Xinmin Hu, Daniel Ralph

Australian School of Business, University of New South Wales, NSW 2052, Australia
Judge Business School, University of Cambridge, Cambridge CB2 1AG, United Kingdom

x.hu{at}unsw.edu.au
d.ralph{at}jbs.cam.ac.uk

We study a bilevel noncooperative game-theoretic model of restructured electricity markets, with locational marginal prices. Each player in this game faces a bilevel optimization problem that we model as a mathematical program with equilibrium constraints (MPEC). The corresponding game is an example of an equilibrium program with equilibrium constraints (EPEC). We establish sufficient conditions for the existence of pure-strategy Nash equilibria for this class of bilevel games and give some applications. We show by examples the effect of network transmission limits, i.e., congestion, on the existence of equilibria. Then we study, for more general equilibrium programs with equilibrium constraints, the weaker pure-strategy concepts of local Nash and Nash stationary equilibria. We pose the latter as solutions of complementarity problems (CPs) and show their equivalence with the former in some cases.
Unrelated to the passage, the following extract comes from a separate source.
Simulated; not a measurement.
{"formula": "CsFeTiSe3", "space_group": "P2_1/m", "property": "magnetic ground state among collinear orders", "method": {"name": "r²SCAN+rVV10", "program": "dft", "known_error": "On metals of V to Ni other than oxides and halides in our tests, it told rightly whether a magnet has a net moment or is an antiferromagnet in 82 of 96, made strong magnets' net moments 14% too large on average, and gave moments to 13 of 22 that have no magnetic order. Its competing phases and elements may have used any of our builds. Put on one zero, their energies agreed within 0.13 meV per atom in nine of ten, but about one magnetic run in fifty ended in another state."}, "notes": ["The moments are spins alone, and a site's is that within a sphere whose radius is about 0.4 of its atom's shortest bond.", "A label such as Se1 counts that element's sites, in the structure's order.", "Without a U, r²SCAN+rVV10 can turn an insulating sulfide or selenide with moments into a metal, as r²SCAN did GaV₄S₈ in our tests, though most such metals had no gap in HSE06 either.", "r²SCAN+rVV10 can give a metal moments that are too large, or that the real one lacks, and can choose the wrong order.", "r²SCAN puts the magnetic metals Cr, Fe and Co too low in energy beside many of their compounds, so this crystal's energy above the hull may be too high."], "caution": "Some of these results are doubtful; see the notes after them.", "structure": {"cell": {"a": 9.271, "b": 3.788, "c": 10.038, "beta": 118.02}, "sites": [["Cs", "2e", 0.0262, 0.25, 0.2544], ["Fe", "2e", 0.5211, 0.25, 0.5951], ["Ti", "2e", 0.4759, 0.25, 0.1405], ["Se", "2e", 0.33, 0.25, 0.8546], ["Se", "2e", 0.668, 0.25, 0.4417], ["Se", "2e", 0.7199, 0.25, 0.8571]], "relaxed_in": "r²SCAN+rVV10", "starting_structure": "a calculated one from the Alexandria database"}, "values": {"magnetic_order": "ferrimagnetic", "kind_of_order_is_decided_in_this_method": false, "net_moment_μB_per_formula_unit": 3.0, "magnetisation_T": 0.22, "site_moments_μB": {"Fe": 3.19, "Ti": -0.55, "Se1": 0.06, "Se2": 0.13, "Se3": 0.07}, "spin_polarisation_at_fermi_level_percent": -99, "whole_band_gap_of_the_insulating_spin_eV": 0.43, "list_of_orders": [{"order": "parallel spins on Fe with Ti opposed", "energy_meV_per_magnetic_atom": 0}, {"order": "spins opposed in none of the Fe–Fe pairs at 2.59 Å, none at 8.53 Å and half at 8.98 Å", "energy_meV_per_magnetic_atom": 0.1}, {"order": "spins opposed in none of the Fe–Fe pairs at 2.59 Å, none at 8.53 Å and all at 8.98 Å", "energy_meV_per_magnetic_atom": 0.2}, {"order": "spins opposed in none of the Fe–Fe pairs at 2.59 Å, all at 8.53 Å and all at 8.98 Å", "energy_meV_per_magnetic_atom": 46}, {"order": "spins opposed in all of the Fe–Fe pairs at 2.59 Å, none at 8.53 Å and none at 8.98 Å", "energy_meV_per_magnetic_atom": 117}]}, "ground_state": {"method": "r²SCAN+rVV10", "program": "dft", "energy_above_hull_meV_per_atom": 31}, "notes_on_the_results": {"notes": ["By their coarse meshes of k-points, the list's energies can be several meV off.", "The polarisation is averaged over about 0.1 eV, and is negative since it favours the minority spin.", "The magnetic order is undecided, since the lowest states are too close to rank with confidence. One of them has opposed spins and no net moment, and the values are for another. Spins are parallel out to 2.59 Å, and opposed in all of the Fe–Ti pairs at 3.25 Å and in none of the Ti–Ti pairs at 3.59 Å.", "This is the lowest state found from 12 collinear starts. The list's distances and energies, per Fe or Ti atom, are from rougher runs with fewer k-points, on the structure relaxed from parallel spins. With the full k-points, and relaxed only where that promised a gain, the best other state of short period whose large spins aren't parallel (spins opposed in none of the pairs at 2.59 Å, none at 8.53 Å and all at 8.98 Å) lies 0.3 meV per Fe or Ti atom higher. An order that turns over less often, as with two layers up and two down, or unevenly, as with one spin in four, lies closer to parallel spins, at +0.1 meV per Fe or Ti atom with the full k-points, but isn't counted as the best other state. The list leaves out further states, from +46 up.", "It is a half-metal, with its gap in the majority spin."]}}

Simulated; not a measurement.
{"formula": "LuHCl", "space_group": "R-3m", "property": "relaxed structure and formation energy", "method": {"name": "r²SCAN+rVV10", "program": "dft", "known_error": "On layered crystals in our tests, it missed measured formation enthalpies by 0.08 eV per atom and volumes by 1.9% on average. Its competing phases and elements may have used any of our builds. Put on one zero, their energies agreed within 0.13 meV per atom in nine of ten, but about one magnetic run in fifty ended in another state."}, "notes": ["A learned potential took the relaxation's first steps, and DFT finished it. No distortion of lower symmetry was looked for, except any that an order of spins or orbitals brings, so the crystal may be unstable against one.", "The hull is built from a list of measured and predicted phases of these elements, in the same method. Most of those were relaxed by a learned potential and then loosely by DFT, which in a few left the potential's cell as it was.", "The states at the Fermi level are averaged over about 0.1 eV.", "The formation energy leaves out zero-point energy, which matters with so much hydrogen.", "The formation energy is relative to hcp Lu (ferromagnetic in r²SCAN+rVV10, unlike the real metal; the moments lower that metal by about 25 meV per Lu atom), H₂ molecules and Cl₂ molecules.", "Our list of phases has no other structure of this formula, so none was compared."], "structure": {"cell": {"a": 3.61, "c": 26.827}, "sites": [["Lu", "6c", 0, 0, 0.1182], ["H", "6c", 0, 0, 0.1969], ["Cl", "6c", 0, 0, 0.3891]], "relaxed_in": "r²SCAN+rVV10", "before_relaxation": {"source": "a calculated one from the Materials Project", "space_group": "R-3m", "cell": {"a": 3.625, "c": 27.524}, "sites": [["Lu", "6c", 0, 0, 0.1198], ["H", "6c", 0, 0, 0.1962], ["Cl", "6c", 0, 0, 0.3925]]}}, "values": {"formation_energy_eV_per_atom": -1.617, "energy_above_hull_meV_per_atom": 0, "cohesive_energy_eV_per_atom": 4.36, "band_gap_eV": 0.0, "states_at_fermi_level_per_eV_per_atom": 0.14, "unenhanced_sommerfeld_coefficient_mJ_per_K2_per_mol_of_atoms": 0.33, "density_g_per_cm3": 6.96, "volume_Å3_per_atom": 16.82, "magnetic_order": "none", "dimensions_of_bonding": 2, "is_polar": false, "nearest_neighbours_Å": {"Lu–H": 2.11, "Lu–Cl": 2.67}, "neighbours": {"Lu": "4 H (1 at 2.11 and 3 at 2.14 Å) and 3 Cl at 2.67 Å", "H": "4 Lu (1 at 2.11 and 3 at 2.14 Å)", "Cl": "3 Lu at 2.67 Å"}, "shortest_distances_of_other_pairs_Å": {"Lu–Lu": 3.33}, "lowest_mixture_of_other_formulas": [{"formula": "LuH2", "space_group": "Fm-3m", "share_of_atoms": 0.5, "formation_energy_eV_per_atom": -0.786, "structure_is_from": "the Materials Project"}, {"formula": "Lu2Cl3", "space_group": "C2/m", "share_of_atoms": 0.278, "formation_energy_eV_per_atom": -2.114, "structure_is_by_analogy": true}, {"formula": "LuCl3", "space_group": "R-3", "share_of_atoms": 0.222, "formation_energy_eV_per_atom": -2.621, "structure_is_by_analogy": true}], "energy_above_that_mixture_meV_per_atom": -54}, "notes_on_the_results": {"notes": ["Through its 4 H and 3 Cl, Lu shares edges with 9 Lu.", "The strongest bonds, judged by their lengths, form layers, and the shortest contact between those is Cl–Cl at 3.65 Å.", "The relaxed crystal is itself among the listed phases, one from the Materials Project, and the Materials Project or the COD lists a sample in its space group.", "No lower state came from starting with parallel spins.", "It has no gap, as the valence and conduction bands overlap, by at least 0.63 eV."]}, "run_times": {"relaxation_and_ground_state": ["r²SCAN+rVV10 single point, 4 runs (6 atoms): from 6 s (100 k-points, spin-polarised) to 9 s (432 k-points, spin-polarised, light settings) on 4 vCPUs (AMD EPYC), summing to 29 s.", "r²SCAN+rVV10 relaxation, 2 runs (6 atoms): 8 s (432 k-points, 7 steps) and 10 s (1,024 k-points, 6 steps) on 16 vCPUs (AMD EPYC).", "r²SCAN+rVV10 single point with band energies, 2 runs (6 atoms, 578 k-points): 6 s (bands at 267 k-points) and 11 s (bands at 776 k-points) on 16 vCPUs.", "r²SCAN+rVV10 single point with band energies (6 atoms, 578 k-points, bands at 18 k-points): 8 s on 4 vCPUs (AMD EPYC).", "Together these used 12 vCPU-minutes."]}}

Finally, we present numerical examples of methods that attempt to find local Nash equilibria or Nash stationary points of randomly generated electricity market games.

Subject classifications: government; energy policies; electricity market; industries; electric; economic dispatch; game/group decisions; noncooperative; bidding/auctions.
History: Received April 2005; revision received December 2006; accepted December 2006.